Saturday, 19 June 2010

Grammar go home

Getting too serious around here so I though it was time for a little Monty Python language learning. As in this video some people seem to focus too much on grammar and miss the message. I am not going to worry about learning Thai grammar, I may read about it little after the event but I didn't study or learn grammar for Chinese and I will not deliberately study it for Thai. It is a waste of my time.

Some people may say that Chinese and Thai have a relatively simple grammar anyway (and yet the grammar books in various series of grammar books seem to be a similar size to other languages), I think that is is just that their grammar is different and we have a tendency to think about grammar in a western way (because we caught it from the Greeks and Romans). I won't know for sure until I study a European language though. This blog will not have any posts detailing how I am learning grammar for sure though, if it doesn't get adsorbed along with everything else I am in trouble... :)

Grammar is not even that important (yes you heard me correctly). if you get the pronouciation correct and the words right then for casual conversation in most language grammar mistakes will not stop you being understood (think about learners of your language you have talked with). Many languages it seems even the natives don't worry to much about their own grammar when talking.

If you think I am wrong then I would be happy to hear your opinion.

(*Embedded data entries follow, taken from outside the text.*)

DFT (r2SCAN) gives a Ga atom (bonded to 4 O at 1.82 to 1.89 Å) (the highest in coupling of 3 such) in amorphous InGaZnO₄ generated with a cooling rate of 270 K/ps (defect-free, quenched sample 6) (remark: such values missed their lab check; a learned potential made the glass) a quadrupole coupling C_Q of ⁷¹Ga of 31.4 MHz and a field-gradient asymmetry η of 0.29.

First-principles data

Formula & Case & Method & Remark & Passivation reaction energy (negative if exothermic) exchanging atoms with grey As and Si (Fermi level at mid-gap of amorphous Si3N4) [eV] \\
\hline
Si dangling bond (backed by two N and one O) with As in place of the Si near the interface of SiO2 on Si3N4 & 0.7 Å into the amorphous Si3N4 from interface 2 & HSE06 hybrid DFT & one site in one model; not checked against measurements & 1.03 \\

Computed values

Formula, Space group, System, Method, Remark, Result, observed
Ta3B2, P4/mbm, -, "Eliashberg theory (on r2SCAN's linear response, with PBEsol's spin-orbit correction)", -, "Sommerfeld coefficient γ in r2SCAN, with any correction for spin-orbit coupling 3.67 mJ/(mol K²); superconducting temperature by anisotropic Eliashberg theory in r2SCAN, with any correction for spin-orbit coupling 0.0 K; electron-phonon coupling λ in r2SCAN, with any correction for spin-orbit coupling 0.20; superconducting temperature by isotropic Eliashberg theory in r2SCAN, with any correction for spin-orbit coupling 0.0 K; product of λ and the phonons' mean square energy 282 meV²; logarithmic mean energy of the phonons that couple in r2SCAN, with any correction for spin-orbit coupling 26.7 meV", -
Sb2SeS2, Pnma, -, HSE06+D3, -, formation energy -0.18 eV/atom, -
Fe3Zr2Si, P63/mmc, -, DFT-r2SCAN, -, largest atomic moment 2.23 μB; magnetisation 0.59 T; size of the spin polarisation at Fermi level 31 %; lead of parallel spins over the best other order 9 meV per magnetic atom, -
PtSr4O6, R-3c, -, G₀W₀@r2SCAN (with r2SCAN's spin-orbit coupling added), -, theoretical least direct gap by G0W0 with spin-orbit coupling 4.41 eV; theoretical excess of the least direct gap over the band gap by G0W0 with spin-orbit coupling 0.00 eV, -
InCa, Pm-3m, spin-orbit: if heavy, isotropic Eliashberg theory in r2SCAN, -, superconducting temperature by isotropic Eliashberg theory 0.7 K, -
NiCaP2O7, P-1, temperature: 300, Boltzmann equation in PBEsol, without scattering by spins, mean lattice thermal conductivity at 300 K by the Boltzmann equation in PBEsol 2.00 W/(m K); lattice thermal conductivity in its worst direction at 300 K by the Boltzmann equation in PBEsol 1.60 W/(m K); ratio of the best direction's lattice thermal conductivity to the worst's at 300 K by the Boltzmann equation in PBEsol 1.48, -
Cd3Te2S, Imm2, -, r2SCAN+rVV10, -, theoretical band gap 0.97 eV, -
ZnAg2SiTe4, I-4, temperature: 300, r2SCAN+rVV10, -, lattice thermal conductivity in its best direction at 300 K by the Boltzmann equation in r2SCAN 1.15 W/(m K); mean lattice thermal conductivity with one isotope of each element at 300 K by the Boltzmann equation in r2SCAN 1.12 W/(m K); share of the heat-carrying phonons' scattering that is by four-phonon collisions at 300 K by the Boltzmann equation in r2SCAN 24.4 %; free path beyond which half of the heat is carried at 300 K by the Boltzmann equation in r2SCAN 41.9 nm; lattice thermal conductivity along a at 300 K by the Boltzmann equation in r2SCAN 1.15 W/(m K); lattice thermal conductivity along b at 300 K by the Boltzmann equation in r2SCAN 1.15 W/(m K), -
Mn2Ge3O8, C2/m, -, "r2SCAN+U, from the elastic constants", -, longitudinal sound speed of a polycrystal 6.67 km/s; shear sound speed of a polycrystal 3.24 km/s; Debye temperature from the elastic constants 467 K, -
γ-Ca2SiO4, Pnma, temperature: 300, DFT-HSE06, -, lattice thermal conductivity along c at 300 K by the Boltzmann equation in HSE06 8.24 W/(m K), -
MoTa2Ti (0 1 0) surface, Immm, -, DFT-r2SCAN, -, work function 4.73 eV, -
Ta3NaN5, Cmcm, -, DFT-r2SCAN, -, volume 11.8 Å³/atom, volume = 11.69 Å³/atom (diffraction)
Sc2TeSe2 (0 1 1) surface, Immm, -, DFT-r2SCAN, -, ionization energy 5.77 eV, -
In3MgSc4 (2 2 1) surface, Pmma, -, r2SCAN+rVV10, -, surface energy 1.29 J/m2, -
TiLi4O4, Cmcm, -, DFT-r2SCAN, -, net magnetic moment 0.00 μB/atom, -
Sc4As3S, Cmmm, -, DFT-r2SCAN, -, density 4.57 g/cm³; energy above competing phases 3 meV/atom; cohesive energy 5.20 eV/atom; states at Fermi level 0.23 per eV per atom, -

  1. I had a quick look at my books on Chinese grammar, and you're right: the standard grammar books aren't any thinner than, say, their counterparts for Hungarian or French. If you're going to learn this stuff as rules, you're in for as much frustration and confusion (or sense of achievement?) as the average Hungarian or French learner is.

    I was thinking that if you study languages the traditional way by translating and learning words rather than acquiring the language 'naturally', you actually need to study grammar rules. How else would you have a chance to construct correct L2 sentences? Only if you outsource the language as a whole to your subconscious (by taking in as much comprehensible input as possible and let your subconscious sort out meanings and rules, resulting eventually in a 'feeling for the language'), you can afford to ignore grammar.

  2. good point Bakunin your approach probably dictates whether you need to study Grammar.
    To say pasa Thai (language Thai, or taiyu) seems backwards compared to what I already knew but I never thought of it that way so pasa thai, patet thai, pasa ang grit, patet ang rit. all seem perfectly natural without think about grammar rules at all.

    If I absorb pasa thai, I won't need the grammar rule, if I keep translating from "Thai language" or "taiyu" then I will need the grammar rule.

  3. I've actually never noticed that pasa Thai (as you spell it) etc. is backwards compared to English (or my own mother tongue German), before you pointed it out here as an example! I guess that's exactly your point. I'm quite amazed about not having noticed that! Gosh, for me there's definitely no going back to any grammar study anymore... :)

  4. I don't want to hear more rules like that, Chris. They're evil knowledge. I hope you won't be doing too much language analysis on this blog going forward...

  5. Bakunin, agreed, evil knowledge, I will probably only include them in one more post or so, if it helps there is a piece of me sitting outside trying to be a passive observer, I really wanted to understand and document what goes no when you start learning a language by mostly input.